Earlier this year, the low volatility factor was the object of much attention and adulation, and that affection was not limited to U.S.-focused exchange-traded funds.
iShares EEMV
The iShares Edge MSCI Min Vol Emerging Markets ETF, iShares Inc. EEMV also caught investors' attention, as many looked to lower risk alternatives to get involved with emerging markets equities as the asset class rebounds following several years of lackluster returns.
As is the case with U.S.-focused low volatility ETFs, it is reasonable to expect an international equivalent, such as EEMV, to lag traditional funds when the target asset class is overtly rallying. And that is what emerging markets stocks are doing this year.
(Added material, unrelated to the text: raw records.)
Computed values

[r²SCAN] Na₂LiAlH₆ (space group P2₁/c): density = 1.47 g/cm³, formation energy ΔEcp relative to the most competing phases = -14 meV per atom, E_coh per atom = 2.44 eV/atom [expt.: Na2LiAlH6 (Fm-3m): density = 1.405 g/cm³]
[r²SCAN] zirconium tin carbide MAX phase (space group P6₃/mmc): density = 7.19 g/cm³, formation energy ΔEcp relative to the most competing phases = -17 meV per atom, E_coh per atom = 6.44 eV/atom, Fermi-level density of states = 0.39 per eV per atom [expt.: density = 7.16 g/cm³]
[r²SCAN] KNa₁₃Ra₇Ba₁₄Hg₇As₁₄S₁₄ (space group P3): density = 4.92 g/cm³, formation energy ΔEcp relative to the most competing phases = 37 meV per atom
[r²SCAN] Lu5Ge3 (space group I4/mcm): density = 9.90 g/cm³, formation energy ΔEcp relative to the most competing phases = 90 meV per atom, E_coh per atom = 4.94 eV/atom, Fermi-level density of states = 0.53 per eV per atom
[r²SCAN] Rh2AlSi2 (space group P-3m1): density = 6.68 g/cm³, E_coh per atom = 5.49 eV/atom, Fermi-level density of states = 0.253 per eV per atom
[r2SCAN+rVV10] Pt₃Se₂S₄ (space group P3m1): density = 8.26 g/cm³, formation energy ΔEcp relative to the most competing phases = 12 meV per atom, E_coh per atom = 4.44 eV/atom
[r2SCAN+rVV10] Ir₈As₈Te₃Se₅ (space group P1): density = 10.93 g/cm³, formation energy ΔEcp relative to the most competing phases = 20 meV per atom, E_coh per atom = 4.97 eV/atom
[r2SCAN+rVV10] AlSiCN (space group P3m1): density = 3.25 g/cm³, formation energy ΔEcp relative to the most competing phases = 39 meV per atom, E_coh per atom = 6.23 eV/atom
[r²SCAN] NbN (niobium(III) nitride) (space group P6̄2m): density = 7.75 g/cm³, formation energy ΔEcp relative to the most competing phases = -103 meV per atom, E_coh per atom = 6.95 eV/atom, Fermi-level density of states = 0.12 per eV per atom [expt.: NbN (hexagonal): density = 8.4 g/cm³; NbN (phase not stated): cohesive energy = 7.51 eV per atom]
[r²SCAN] YCo₃GeB (space group P6/mmm): density = 7.77 g/cm³, formation energy ΔEcp relative to the most competing phases = 27 meV per atom, E_coh per atom = 5.14 eV/atom, Fermi-level density of states = 0.31 per eV per atom
[r2SCAN+rVV10] Pt₂SiP₂Se (space group Pca2₁): density = 9.37 g/cm³, formation energy ΔEcp relative to the most competing phases = 41 meV per atom, E_coh per atom = 5.20 eV/atom
[r²SCAN] BaLuHO₂ (space group P1): density = 7.26 g/cm³, E_coh per atom = 5.56 eV/atom
[HSE06+D3] Ba3Ca(PF6)8 (space group Fmm2): density = 3.02 g/cm³
[GGA-PBEsol] tetragonal Nb₅Ge₃: density = 8.68 g/cm³, formation energy ΔEcp relative to the most competing phases = -33 meV per atom, Fermi-level density of states = 0.47 per eV per atom [expt.: density = 8.55 g/cm³ (W5Si3 type, X-ray density)]
[r²SCAN] CsNi₄As₂ (space group P6₃/mmc): density = 6.84 g/cm³, formation energy ΔEcp relative to the most competing phases = 43 meV per atom, E_coh per atom = 3.87 eV/atom, Fermi-level density of states = 0.82 per eV per atom
[r²SCAN] CoNiSi (space group Pnma): density = 7.68 g/cm³, formation energy ΔEcp relative to the most competing phases = 16 meV per atom, E_coh per atom = 5.09 eV/atom, Fermi-level density of states = 0.43 per eV per atom
[r²SCAN] TiCoRu₂Al₂ (space group P3̄m1): density = 7.68 g/cm³, formation energy ΔEcp relative to the most competing phases = 12 meV per atom, E_coh per atom = 5.59 eV/atom, Fermi-level density of states = 0.36 per eV per atom
[r²SCAN] Ir₄SnSb₃ (space group R3): density = 13.92 g/cm³, formation energy ΔEcp relative to the most competing phases = 307 meV per atom, E_coh per atom = 4.92 eV/atom, Fermi-level density of states = 0.43 per eV per atom
[r2SCAN+rVV10] Cs₂HfSe₃ (space group C2/m): density = 4.70 g/cm³, E_coh per atom = 4.26 eV/atom
[r²SCAN] Ag₃B₅O₉ (space group P2₁2₁2₁): density = 4.96 g/cm³, formation energy ΔEcp relative to the most competing phases = -3 meV per atom, E_coh per atom = 5.79 eV/atom
[r²SCAN] marcasite-type RuSb2 (space group Pnnm): density = 8.87 g/cm³, formation energy ΔEcp relative to the most competing phases = -139 meV per atom, E_coh per atom = 4.08 eV/atom [expt.: density = 9.18 g/cm³ (loellingite, 298 K)]
[r²SCAN] KHf3Ti6Sn2Bi3 (space group C2/m): density = 8.27 g/cm³, formation energy ΔEcp relative to the most competing phases = 14 meV per atom, E_coh per atom = 4.43 eV/atom, Fermi-level density of states = 0.66 per eV per atom
[r2SCAN+rVV10] NaAgSc2O4 (space group P-3m1): density = 4.71 g/cm³, E_coh per atom = 5.86 eV/atom
[r2SCAN+rVV10] AgAlBr₄ (silver tetrabromoaluminate) (space group I4̄): density = 4.07 g/cm³, formation energy ΔEcp relative to the most competing phases = -12 meV per atom, E_coh per atom = 3.13 eV/atom
[r²SCAN] Ru₃PdAl₄ (space group Pmmm): density = 8.01 g/cm³, formation energy ΔEcp relative to the most competing phases = 5 meV per atom, E_coh per atom = 5.50 eV/atom, Fermi-level density of states = 0.44 per eV per atom
[r²SCAN] RbInSe₂ (rubidium indium selenide) (space group C2/c): density = 4.37 g/cm³, formation energy ΔEcp relative to the most competing phases = -69 meV per atom, E_coh per atom = 3.18 eV/atom
[r2SCAN+U] B1 magnesium monoxide: density = 3.60 g/cm³ [expt.: density = 3.58 g/cm³ (magnesia)]
[r2SCAN+rVV10] SrIn2Se4 (space group Pnma): density = 5.88 g/cm³, formation energy ΔEcp relative to the most competing phases = 22 meV per atom, E_coh per atom = 3.76 eV/atom
[r2SCAN+U] Ba₄Cu₃O₇ (space group P4₂/mmc): density = 5.90 g/cm³, formation energy ΔEcp relative to the most competing phases = 72 meV per atom
[r²SCAN] Gd₂MgB₄O₁₀ (space group P2₁/c): density = 5.72 g/cm³, formation energy ΔEcp relative to the most competing phases = 12 meV per atom, E_coh per atom = 6.75 eV/atom
[r²SCAN] Ti3B4C2 (space group R-3m): density = 4.34 g/cm³, E_coh per atom = 6.69 eV/atom, Fermi-level density of states = 0.143 per eV per atom
[r2SCAN+rVV10] Na5Bi4S9 (space group I4/mmm): density = 4.99 g/cm³, E_coh per atom = 3.27 eV/atom, Fermi-level density of states = 0.38 per eV per atom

Likewise, it should be expected that when emerging markets stocks slump, EEMV will perform less poorly, which the fund did last year.
Mitigating Volatility
EEMV, “which offers exposure to these historically volatile stocks while mitigating the magnitude of the ups and downs, might be worth considering for those who want to tap into these markets without getting whipsawed,” said Morningstar in a recent note. “In fact, since EEMV’s inception in October 2011 through October 2016, it has outperformed the MSCI Emerging Markets Index by 2.26 percentage points, annualized. Over the same period, EEMV had nearly 25 percent less volatility relative to the market-cap-weighted MSCI Emerging Markets Index.”
However, the low volatility rub is being epitomized by EEMV this year. With emerging markets stocks rebounding, EEMV is higher by just 4.2 percent, less than half the 10.4 percent gained by the MSCI Emerging Markets Index year-to-date. EEMV has been nearly 600 basis points less volatile than the traditional emerging markets benchmark.
Exposures
Explaining EEMV's laggard status is not difficult. As a low volatility emerging markets ETF, EEMV allocates barely more than 2 percent of its combined weight to Brazil and Russia, two of the most volatile developing economies. However, those are two of this year's best-performing emerging markets.
Overall, EEMV's Latin America exposure is just about 9 percent, a disadvantage at a time when that region is lifting emerging markets benchmarks higher.
EEMV's Strategy
“EEMV uses an optimizer to construct the least volatile portfolio possible using constituents of the MSCI Emerging Markets Index, under a set of constraints. The optimizer considers each stock’s volatility in addition to how the correlation between stocks affects the portfolio’s volatility. It uses this information to select and weight stocks from the parent index,” added Morningstar.
To be fair, EEMV outperformed the MSCI Emerging Markets Index 230 basis points over the past three years, a mostly rough period for emerging equities.